### [Your task]
Go through the following data and transcribe exactly the stretch of lines from the one holding "- intermetallic Ca2Cu3, (10-10)" to the one holding "- VO2, (110)", both included.

Given data Start Marker

Calculated properties

compound  theory  remark  result
interface between Y₀.₉Ge₀.₁O₁.₅₅ and 4H-SiC  DFT (r2SCAN)  a learned potential made the glass  insulator density 4.911 g cm⁻³; insulator ε_∞ 3.689
Fm-3m Co₂FeAl(100) deposited on Pm-3m KMgF₃(100)  r²SCAN+rVV10  this method failed a lab check: work of separation  work of separation W_sep 1.11 J m⁻²
Pm-3n Nb₃Ge(100) deposited on P4₃2₁2 ZnP₂(001)  r²SCAN+rVV10  -  d_min (film–substrate) 2.50 Å; interface dipole -0.14 eV
Zr contact to AlP(001)  r²SCAN with HSE06 band edges  this method failed a lab check: a barrier's change between two contacts on one III–V crystal; this method failed a lab check: a barrier's change between two nitrides or other such compounds on Si or Ge  n-type SBH 0.40 eV; p-type SBH 1.85 eV
P63mc AlN(0001)A on P63/mmc K3Bi(0001)  r²SCAN+rVV10 with HSE06 band edges  -  hole barrier from AlN into K₃Bi -1.63 eV; electron barrier from K₃Bi into AlN 3.85 eV
Pm-3m ScF₃(100) with a Pnma Nb₂C(011) overlayer  r²SCAN+rVV10 with HSE06 band edges  this method failed a lab check: a barrier's change between two metals on one substrate  n-type SBH 1.87 eV; p-type SBH 6.92 eV
P4mm PbTiO3(100) on Pm-3m BaZrO3(110)  r²SCAN+rVV10 with HSE06 band edges  -  hole barrier from PbTiO₃ into BaZrO₃ 0.65 eV; electron barrier from BaZrO₃ into PbTiO₃ -1.17 eV
Fm-3m HfO2(110) on P-4m2 AlGaAs2(100) [zincblende (110)]  r²SCAN+rVV10 with HSE06 band edges  -  hole barrier from HfO₂ into AlGaAs₂ -3.63 eV; electron barrier from AlGaAs₂ into HfO₂ 0.06 eV
Pm-3m Sr₃SnO(100) deposited on I-43d Sc₄C₃(100)  r²SCAN+rVV10  -  d_min (film–substrate) 2.13 Å
interface between Pb(001) and rhombohedral perovskite-structured LaAlO₃(11−20)  r²SCAN+rVV10  this method failed a lab check: a work of adhesion's change between two substrates  work of separation W_sep 0.48 J m⁻²; min(W_sep, 2γ_metal) 0.48 J m⁻²; Young–Dupré contact angle 88 °
P-31c Ti₆O(0001) deposited on P6₃/mmc MoS₂(0001)  r²SCAN+rVV10  this method failed a lab check: work of separation  work of separation W_sep 2.12 J m⁻²
P4₂/mnm MoO₂(100) deposited on Immm LiC(101)  r²SCAN+rVV10  -  d_min (film–substrate) 1.99 Å; interface dipole 0.41 eV
P-3m1 Sb₂Te(0001) deposited on Pnma MoO₃(100)  r²SCAN+rVV10  -  d_min (film–substrate) 3.03 Å; interface dipole -1.97 eV
R-3m CuAlO2(01-12) on Cmcm AgCuS(010)  r²SCAN+rVV10  -  work of separation W_sep 0.57 J m⁻²; d_min (film–substrate) 2.30 Å; interface dipole -0.76 eV
crystalline W₃AlN₄/HfO₂ interface, with 4.5 O/nm² at the interface  r²SCAN with HSE06 band edges  a learned potential made the glass; doubtful  p-type SBH 3.606 eV
interface between Be₀.₆Zr₀.₄O₁.₄ and GaN  r²SCAN with hybrid band edges  a learned potential made the glass  hole barrier from GaN into Be₀.₆Zr₀.₄O₁.₄ 1.33 eV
DFT results

r²SCAN run on antimony substituting for a threefold-coordinated silicon atom bonded to three nitrogen atoms close to the interface of SiO2 on Si3N4, 2.0 Å into the amorphous Si3N4 from interface 1 (remark: one site in one model; a metastable level in HSE06; the defect moves or rebonds away from this site; the same calculation in HSE06 missed its lab check) finished: transition level above valence band of amorphous Si3N4 (-1/-2) = 2.39 eV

- intermetallic Ca2Cu3, (10-10) film, about 11 Å thick, with europium in place of the outermost calcium: r2SCAN net magnetic moment μ 1.02 Bohr magnetons per atom
- VO2, (110) film, about 13 Å thick, with Se for the outermost O: HSE06 net magnetic moment μ 0.38 Bohr magnetons per atom
- intermetallic Pd4Ni5 (#139), (110) face, film 11.0 angstroms in thickness: SOGGA net magnetic moment μ 0.57 Bohr magnetons per atom
- HfVO4 (P21/c): HISS net magnetic moment μ 0.17 Bohr magnetons per atom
compound	case	functional	remark	shortest bond from adsorbate B to surface N [Å]	shortest hydrogen bond (N-H···F, from the surface's H to the acceptor) [Å]	largest change in B-F bond length on adsorption [Å]
BF3 adsorbed on θ-TaN(0001), with a full layer of NH in the places of the next N	coverage 1.12 per nm², intact	r²SCAN+rVV10	an idealized termination; a bond of the surface opens	1.54	1.66	0.128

Calculated properties

1. Zr5N6 (C2/m): DFT (r2SCAN) elongation of the equilibrium shape 1.02, flatness of the equilibrium shape 1.006, share of the equilibrium shape on its main form of face 65 %, mean surface energy of the equilibrium shape 1.32 J/m², formation energy of a 5 nm particle -1.680 eV per atom, sphericity of the equilibrium shape 0.82
2. Bi4TeS5 (C2/m): r2SCAN+rVV10 elongation of the equilibrium shape 1.08, flatness of the equilibrium shape 1.43, share of the equilibrium shape on its main form of face 25 %, mean surface energy of the equilibrium shape 0.30 J/m², formation energy of a 5 nm particle -0.216 eV per atom, sphericity of the equilibrium shape 0.90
Simulation summary

Compound & Symmetry & Functional & Result \\
\hline
Nb-Ga-Pd compound Nb2Ga5Pd & C222, no. 21 & r²SCAN & calculated band gap 0.00 eV \\
Ru6GeSi2 & P-6, no. 174 & PBEsol & N(E) within ~0.2 eV of E_F 0.741 states/eV per atom; Voigt–Reuss–Hill shear modulus 102.7 GPa; Young's modulus (Voigt–Reuss–Hill average) 272.1 GPa; second-order elastic constant C11 380.2 GPa; second-order elastic constant C12 232.2 GPa; second-order elastic constant C13 179.4 GPa \\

{"compound": "tetragonal CoO2", "space_group": "#87", "method": "r2SCAN", "formation energy [eV/atom]": -1.09}
{"compound": "C2H6P2S6", "space_group": "P21/c", "method": "r2SCAN+rVV10", "incompressibility [GPa]": 11}
{"compound": "monoclinic Ni2Sc2Ge", "space_group": "#15", "method": "r2SCAN", "magnetization M [Bohr magnetons per atom]": 0.00}
{"compound": "rhombohedral HfMgO3(11-20) surface", "space_group": "#161", "method": "band alignment (HSE06, as a correction to r2SCAN+rVV10)", "remark": "about 0.4 eV less on a face of like energy", "HSE06 minimum band offset relative to rutile TiO2 [eV]": 0.07, "hole barrier height from rutile TiO2 (HSE06) [eV]": 0.07}
{"compound": "HfSiO4", "space_group": "I41/amd", "system": "(100) surface", "method": "band alignment in G0W0 (on r2SCAN's bands)", "G0W0 electron affinity of the most stable surface [eV]": 1.60}
{"compound": "Zn16PbSi16Sb31", "space_group": "C2", "system": "(100) surface", "method": "r2SCAN", "surface energy γ [J m⁻²]": 0.68}
{"compound": "monoclinic Ni7Ta2(130) surface", "space_group": "#12", "system": "non-spin-polarized", "method": "r2SCAN", "surface energy γ [J m⁻²]": 2.60}
{"compound": "VSi23O48", "space_group": "C2", "method": "r2SCAN", "incompressibility [GPa]": 37}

DFT results

When the crystalline MoNi/HfSiO4 interface is calculated with r²SCAN (remark: a learned potential made the glass; this method failed its lab check), the effective work function is 4.582 eV.
When the crystalline NbZn/ZrO2 interface, interfacial oxygen 7 nm⁻² is calculated with r²SCAN (remark: a learned potential made the glass; this method failed its lab check), the effective work function is 4.005 eV.
We ran r²SCAN on the Al3Os/HfO2 interface (remark: a learned potential made the glass; this method failed a lab check: effective work function on HfO₂) and found that its effective work function is 3.541 eV.
We ran r²SCAN on the crystalline NbRu/ZrO2 interface (remark: a learned potential made the glass; this method failed its lab check) and found that its effective work function is 4.026 eV.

- orthorhombic ordered Ba0.5Ca0.5Si in Amm2, #38: r²SCAN permittivity at 633 nm (ε1) 11, permittivity at 633 nm (ε2) 10
- La5Ga2Al in I4/mcm: r²SCAN states at the Fermi level 1.00 per eV per atom
- orthorhombic PrMnB4 in Pbam, #55: r²SCAN states at the Fermi level per eV per atom of its element (Pr 5d) 0.24, states at the Fermi level per eV per atom of its element (Mn 3d) 0.73, states at the Fermi level per eV per atom of its element (B 2p) 0.12
- trigonal Ta3Mn8Al in P3m1, #156: r²SCAN bulk modulus 126 GPa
WC run on ordered AgAl0.5Ga0.5O2 (No. 10) finished: ΔH_mix relative to AgGaO2 (R-3m) and AgAlO2 (R-3m) = 5.976 meV/atom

Simulation summary

1. argutite (GeO₂), ε_biax = -2.25% in the (110) plane: DFT-HSE06 computed band gap 4.4 eV; vs experiment: unstrained GeO2 (rutile, P42/mnm): band gap = 4.68 eV (10 K, optical absorption)
2. Ir2CuZn in C2/m: DFT-HSE06 computed band gap 0.0 eV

First-principles data

calcium telluride CaTe3 (space group #229) by r2SCAN+rVV10 -> smallest principal value of ħω_p 7.46 eV, total solar absorptance of a smooth, flat surface 14 %, quasi-static Q_LSPR (−ε_1/ε_2) at 532 nm 7.23, reflectivity R(λ = 532 nm) 90 %, visible light transmittance of a film 10 nm thick 79 %
Ac2CdH2 (space group I4/mmm), wavelength: 633, thickness: 10 by r2SCAN -> smallest principal value of ħω_p 2.41 eV, reflectivity R(λ = 633 nm) 52 %, quasi-static Q_LSPR (−ε_1/ε_2) at 633 nm 0.00, CIE L* 78, a* (CIE 1976 L*a*b*) -1, CIELAB yellow-blue coordinate b* 3
Nb2CuC (space group P63/mmc), wavelength: 800, thickness: 10 by PBEsol -> smallest principal value of ħω_p 3.81 eV, ratio of the second-largest to the largest principal plasma energy 0.77, reflectivity R(λ = 800 nm) 54 %, quasi-static Q_LSPR (−ε_1/ε_2) at 800 nm 0.00, CIE L* 75, a* (CIE 1976 L*a*b*) 7
hafnium nickel phosphide HfNi4P2 (space group #136), wavelength: 633, thickness: 10 by PBEsol -> smallest principal value of ħω_p 3.22 eV, ratio of the second-largest to the largest principal plasma energy 0.89, reflectivity R(λ = 633 nm) 47 %, quasi-static Q_LSPR (−ε_1/ε_2) at 633 nm 0.08, CIE L* 72, a* (CIE 1976 L*a*b*) 1
LiMgIn2 intermetallic (space group #139), wavelength: 250, thickness: 10 by PBEsol -> smallest principal value of ħω_p 7.70 eV, ratio of the second-largest to the largest principal plasma energy 1, reflectivity R(λ = 250 nm) 80 %, quasi-static Q_LSPR (−ε_1/ε_2) at 250 nm 3.07, CIE L* 87, a* (CIE 1976 L*a*b*) 1
TiHO (space group #59) by r2SCAN -> smallest principal value of ħω_p 1.85 eV, total solar absorptance of a smooth, flat surface 50 %, quasi-static Q_LSPR (−ε_1/ε_2) at 633 nm 0.31, reflectivity R(λ = 633 nm) 53 %, visible light transmittance of a film 10 nm thick 74 %, difference in reflectivity between polarization directions at a wavelength of 633 nm 69 points
LiSnBi intermetallic (space group #216), wavelength: 250, thickness: 10 by r2SCAN -> smallest principal value of ħω_p 2.50 eV, ratio of the second-largest to the largest principal plasma energy 1, photon-energy span of the optically clear window above the lowest-lying plasmon mode 0.23 eV, reflectivity R(λ = 250 nm) 9 %, quasi-static Q_LSPR (−ε_1/ε_2) at 250 nm 0.00, CIE L* 98
barium platinum antimonide BaPtSb (space group #187) by r2SCAN -> smallest principal value of ħω_p 1.58 eV, total solar absorptance of a smooth, flat surface 52 %, quasi-static Q_LSPR (−ε_1/ε_2) at 633 nm 0.43, reflectivity R(λ = 633 nm) 53 %, visible light transmittance of a film 10 nm thick 56 %, difference in reflectivity between polarization directions at a wavelength of 633 nm 40 points
cubic perovskite BaNbO3 (space group Pm-3m) by r2SCAN -> smallest principal value of ħω_p 4.67 eV, total solar absorptance of a smooth, flat surface 38 %, quasi-static Q_LSPR (−ε_1/ε_2) at 633 nm 3.27, reflectivity R(λ = 633 nm) 74 %, visible light transmittance of a film 10 nm thick 97 %, difference in reflectivity between polarization directions at a wavelength of 633 nm 0 points
Li2CaC6P (space group P3m1), wavelength: 633, thickness: 10 by PBE -> smallest principal value of ħω_p 0.35 eV, reflectivity R(λ = 633 nm) 14 %, quasi-static Q_LSPR (−ε_1/ε_2) at 633 nm 0.00, CIE L* 47, a* (CIE 1976 L*a*b*) 1, CIELAB yellow-blue coordinate b* -12
calcium indium sulfide Ca2InS3 (space group #139) by r2SCAN+rVV10 -> smallest principal value of ħω_p 0.48 eV, total solar absorptance of a smooth, flat surface 63 %, quasi-static Q_LSPR (−ε_1/ε_2) at 633 nm 0.00, reflectivity R(λ = 633 nm) 9 %, visible light transmittance of a film 10 nm thick 92 %, difference in reflectivity between polarization directions at a wavelength of 633 nm 18 points
Y3C (space group C2/m), wavelength: 633, thickness: 10 by r2SCAN+rVV10 -> smallest principal value of ħω_p 1.54 eV, reflectivity R(λ = 633 nm) 40 %, quasi-static Q_LSPR (−ε_1/ε_2) at 633 nm 0.00, CIE L* 68, a* (CIE 1976 L*a*b*) 1, CIELAB yellow-blue coordinate b* 3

Crystal  Case  Method  Remark  Result
an O vacancy with added S near the interface of amorphous SiO2 on amorphous InGaZnO4 (model 2)  1.7 Å into the amorphous SiO2 from interface 1  hybrid DFT (HSE06)  one site in one model; this method missed its lab check  isotropic S-33 hyperfine coupling of the atom with the most spin (charge state +1) 25.1 MHz
near-interfacial V_O defect with one S atom added, a-Al₂O₃ on a-In₃GaZn₂O₈  at a depth of 0.4 Å in amorphous Al₂O₃ from interface 1  hybrid DFT (HSE06)  one site in one model; this method missed its lab check  isotropic S-33 hyperfine coupling of the atom with the most spin (charge state +1) 19.0 MHz
near-interfacial V_O defect with one S atom added, a-Al₂O₃ on a-InGaZnO₄  at a depth of 5.1 Å in amorphous Al₂O₃ from interface 1  hybrid DFT (HSE06)  one site in one model; this method missed its lab check  isotropic S-33 hyperfine coupling of the atom with the most spin (charge state +3) 33.0 MHz
an O vacancy with added S near the interface of amorphous HfO2 on amorphous InGa3Zn2O8  0.2 Å into the amorphous HfO2 from interface 1  hybrid DFT (HSE06)  one site in one model; this method missed its lab check  isotropic S-33 hyperfine coupling of the atom with the most spin (charge state +1) 22.8 MHz
near-interfacial V_O defect with one S atom added, a-Al₂O₃ on a-InGaZn₄O₇  at a depth of 0.1 Å in amorphous Al₂O₃ from interface 1  hybrid DFT (HSE06)  one site in one model; this method missed its lab check  isotropic S-33 hyperfine coupling of the atom with the most spin (charge state +1) 30.7 MHz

Ga<sub>4</sub>Al<sub>2</sub>P<sub>5</sub>As (Pmm2) was studied in r²SCAN, where its hole mass (harmonic mean over directions) equals 0.259 m_e.
Within GGA-PBE, gamma-CuBr (F-43m) is found to have a hole mass (harmonic mean over directions) of 0.424 m_e. Measurements on it find a hole mass of 1.4 m_e (from emission band temperature shift, exciton-electron collision emission).
Within GGA-PBEsol, LuAsO4 (I41/amd) is found to have a hole mass (harmonic mean over directions) of 2.622 m_e.
Within GFN1-xTB (tight binding), SnSi<sub>6</sub>C<sub>7</sub> (R3m) is found to have a hole mass (harmonic mean over directions) of 1.624 m_e.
Calculated properties

Crystal; Symmetry; System; Method; Remark; E_surf [J m-2]
Au4In2Sb; R-3m; (11-20) surface, 5.4 Å film; r2SCAN; -; 0.60
CdZn3Se2Te2; Cm; (010) surface, 4.2 Å film; HSE06; -; 0.20
TiTaNbIr; #216; (110)-oriented surface, 13.4 Å thin film; SevenNet-0 (machine-learned potential); -; 1.97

Given data End Marker

### [Exercise response]
- intermetallic Ca2Cu3, (10-10) film, about 11 Å thick, with europium in place of the outermost calcium: r2SCAN net magnetic moment μ 1.02 Bohr magnetons per atom
- VO2, (110) film, about 13 Å thick, with Se for the outermost O: HSE06 net magnetic moment μ 0.38 Bohr magnetons per atom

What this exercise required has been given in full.